Despite the new developments, talks continued on Friday as the two sides try to salvage a deal. A sticking point for the U.S., however, is whether China will agree to implement legal changes so as to facilitate the trade deal and to make the details public. China has resisted this push, insisting that it impinges on their national sovereignty.
The new tariffs will result in a more significant drag on growth if they are sustained, impacting not only capital expenditure and consumer spending but also confidence. In a recent note, we estimate that U.S. growth could be lowered by -0.1% to -0.3% with the higher tariff. Growth could fall by as much as -0.6% if the threatened $325bn becomes a reality. The run-up in inventories witnessed in prior months partially reflected preparation by businesses for this possibility, and with additional tariffs to take effect, they are likely to pass on price increases to consumers.

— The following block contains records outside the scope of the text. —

Surrogate-model predictions for known or invented materials (not simulated directly):

Crystal; Symmetry; Case; Functional; Remark; Result
Cs2Rb2PtO4; #12; -; ML-r²SCAN; -; effective mass of holes 13.2 m_e
Gd(SH)S; #11; -; ML-r2SCAN+rVV10; -; average lattice thermal conductivity κL at 300 K without isotope scattering (Boltzmann transport equation, r2SCAN) 3.3 W/m-K
(100)-oriented C4HBr2NO2 surface; #14; -; ML-r2SCAN+rVV10; -; γ_surf 0.16 J/m2
Pm-3m CoAl(111) on Pnma Ca2Sn(100); -; -; ML-r2SCAN+rVV10 with HSE06 band edges; this method failed a lab check; n-type Schottky barrier height 0.19 eV
PtSe2; #164; Bi-for-Se substitution; ML-r2SCAN+rVV10 with HSE06 band edges; further charges may be stable; ε(+1/0) − Ev 0.04 eV
Li; #225; Zr in dilute solid solution; ML-r²SCAN; -; solution enthalpy referenced to the pure solute element 1.15 eV
TaFePdSn; #216; -; ML-r²SCAN; -; plasma energy 2.87 eV
Cs2GeO3; #2; 300 K; ML-r2SCAN+rVV10; -; isotopically pure lattice thermal conductivity 0.83 W/m-K
amorphous S52Ga22Te15As11; -; -; an ML model of a learned potential; -; mass per unit volume 3.71 g cm⁻³
Be7Zn2CoTe10; I-4m2; temperature: 300; ML-r²SCAN; -; average lattice thermal conductivity κL at 300 K without isotope scattering (Boltzmann transport equation, r2SCAN) 24.7 W/m-K
La5Ru2Te2; #64; -; ML-r2SCAN+rVV10; -; K0 55 GPa
Zr6RhSe2; #189; -; ML-r²SCAN; -; plasma energy 3.36 eV
Ni(001) in contact with SrO(110); -; -; ML-r2SCAN+rVV10 with HSE06 band edges; -; n-type Schottky barrier height 1.73 eV
Mn6W2O9; P-31m; -; ML-HSE06, on the structure from r2SCANh; -; optical dielectric constant ε∞ calculated with HSE06 5.64
C2H3KS3; #14; -; ML-r2SCAN+rVV10; -; effective mass of holes 5.5 m_e
(11-3)-oriented Sc4Sb2AsP surface; #10; -; ML-r²SCAN; -; WF 4.37 eV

To date, inflationary pressures have been benign. Consumer prices in April rose 0.3% over the previous month and were up 2% year-on-year (Chart 1). However, the threatened escalation in tariffs could see inflationary pressures firm up. We estimate that consumer prices rose by 0.3ppts from tariffs already imposed and could rise by an additional 0.4ppts if the remaining $325bn of Chinese imports are made subject to 25% tariff (see note).
Despite the U.S.’s heavy use of tariffs to rebalance trade flows, their trade deficit edged up in March, reflecting the difficulties inherent in attempting to redirect international trade. Of note, the merchandise trade deficit with China, a special area of interest, has been declining for the past few months, and hit a five year low in March (Chart 2). This development may positively impact ongoing negotiations between the two economic powerhouses. All told, the U.S. and Chinese economies are at an important juncture. Decisions made now are likely to have significant implications for the global economic landscape in the future.
CANADA – Record Job Gain Defies Expectations
Canadian financial markets were mixed this week, with the S&P/TSX composite following global peers lower, dropping around 2.1% (as of writing), and the loonie moving sideways but remaining flat relative to last week. A mixed bag of data releases was joined by recent developments on the U.S.-China trade front. In a recent note, we highlight that the likely impact on Canadian growth if the recent increases in U.S. tariffs on Chinese goods persist sits in the 0.1%-0.2% range, with most of the impacts generated through confidence effects.
On the data front, today’s Labour Force Survey release was the main event. Labour markets continued to defy the ongoing soft patch in the Canadian economy, with a record 106.5K job gain (Chart 1) that was staggeringly above expectations for a flat print. Details of the report were just as positive. For instance, wage gains advanced 2.6% (y/y). The composition of job gains was healthy, with private sector (+84K) and full-time (+73K) hiring doing the heavy lifting. Other details were also encouraging, including an uptick in the participation rate (to 65.9%), and an unexpected but welcome increase in Alberta’s job gains (+21K).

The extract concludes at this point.